ASSIGNMENT. According to the article on a new legal framework for European foundations, which type of foundation is the only one recognized in all member states?

PASSAGE SHOWN.

Social Economy : New Legal Framework for European Foundations

European Social Policy, February 13, 2012 | Go to article overview

Social Economy : New Legal Framework for European Foundations


Foundations for public benefit should be able to exercise their activities in other EU member states more easily. With that aim in mind, the European Commission presented, on 8 February, a draft Council regulation creating a new legal statute for a European foundation, to remove the legal and tax barriers these entities encounter in carrying out their tasks in the EU.

These foundations, most of which are created to address national or regional needs, raise funds and manage projects in different sectors: social services, education, research, health and environmental protection. They are important players in the European social economy, as recognised by the Social Business initiative of 25 October 2011, and make a "substantial contribution to achieving the ambitious goals of smart, sustainable and inclusive growth set by the Europe 2020' strategy," reads the proposal Their assets are estimated at between 350 billion and 1,000 billion.

OBSTACLES

Foundations for public benefit, the only type of foundation recognised in all member states, are increasingly developing activities in member states other than the state where they were initially formed. But they are confronted with very different legal and taxation contexts, which creates conformity costs that compromise their effectiveness and limit possibilities for accepting donations from another EU state.

Sometimes they are obliged to set up other structures in another member state where they wish to intervene. For example, Europea Sociedad y educacion, a foundation initially formed under Spanish law, had to use this solution to engage in activities in Portugal because that state does not legally recognise the offices of foreign foundations. It had to spend 250,000 in formation expenses. The German foundation Miriam, which supports people with disabilities, was unable to set up a structure in Ireland, where it has assets received as donations. The Irish authorities turned down this option because the foundation had no public activity in Ireland and was registered in association with a German regional authority.

The European Parliament has requested in several resolutions (in 2006, 2009 and 2011) a specific framework permitting the development of foundations' activities and the collection of cross-border donations. A 2008 study for the Commission, carried out by the Max Planck Institute for Comparative and International Private Law and the University of Heidelberg estimated the cost of these cross-border activities for foundations at between 90 million and 101.7 million. The study concluded that a European foundation statute is needed to remove these obstacles and strengthen the European dimension of foundations' activities pursuant to the principle of freedom of establishment and free movement of capital.

DATASET CONTENT.
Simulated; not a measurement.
{"formula": "Ca6CuIn3", "space_group": "P2_1/m", "property": "Bader charges", "method": {"name": "r²SCAN, with Bader's analysis of the density", "program": "our DFT code", "known_error": "In our tests on over 100 crystals, our DFT code's and VASP's mean charges of an element differed by 0.01 e in the median, and by about 0.3 e at most, in perchlorates, where our DFT code's match a calculation with all the electrons."}, "notes": ["Sites are numbered by element in the order of the structure's list, and are given only where an element's atoms differ by 0.05 e or more.", "A Bader charge is not an oxidation state: in a salt it's usually smaller, and in an alloy it also counts how the atoms share the space.", "Our own script averages the atoms' charges, and gives any maximum of the density on a bond between two like atoms of a non-metal or metalloid to those atoms.", "Electrons between the atoms, as in an electride, count as an atom's unless the density has a maximum there."], "values": {"mean_charges_e": {"Ca": 1.24, "Cu": -2.07, "In": -1.8}, "charges_of_unlike_sites_e": {"Ca1": 1.25, "Ca2": 1.28, "Ca3": 1.21, "Ca4": 1.22, "Ca5": 1.25, "Ca6": 1.26, "In1": -1.35, "In2": -2.38, "In3": -1.66}, "mean_basin_volumes_Å3": {"Ca": 17.2, "Cu": 43.3, "In": 47.6}}, "structure": {"cell": {"a": 9.41, "b": 5.358, "c": 12.385, "beta": 112.03}, "sites": [["Ca", "2e", 0.0219, 0.25, 0.4201], ["Ca", "2e", 0.265, 0.25, 0.0012], ["Ca", "2e", 0.3669, 0.25, 0.3601], ["Ca", "2e", 0.382, 0.25, 0.6516], ["Ca", "2e", 0.6528, 0.25, 0.1687], ["Ca", "2e", 0.8216, 0.25, 0.8428], ["Cu", "2e", 0.5438, 0.25, 0.91], ["In", "2e", 0.0775, 0.25, 0.7233], ["In", "2e", 0.737, 0.25, 0.526], ["In", "2e", 0.9773, 0.25, 0.1338]], "relaxed_in": "r²SCAN", "starting_structure": "a calculated one from the Alexandria database"}, "ground_state": {"method": "r²SCAN", "program": "our DFT code", "energy_above_hull_meV_per_atom": 65, "magnetic_order": "none"}, "run_times": {"this_property": ["Our DFT code, r²SCAN single point with Bader charges (20 atoms, 180 k-points): 52 s on 16 vCPUs (Intel Xeon)."]}}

ANSWER BOX. Foundations for public benefit.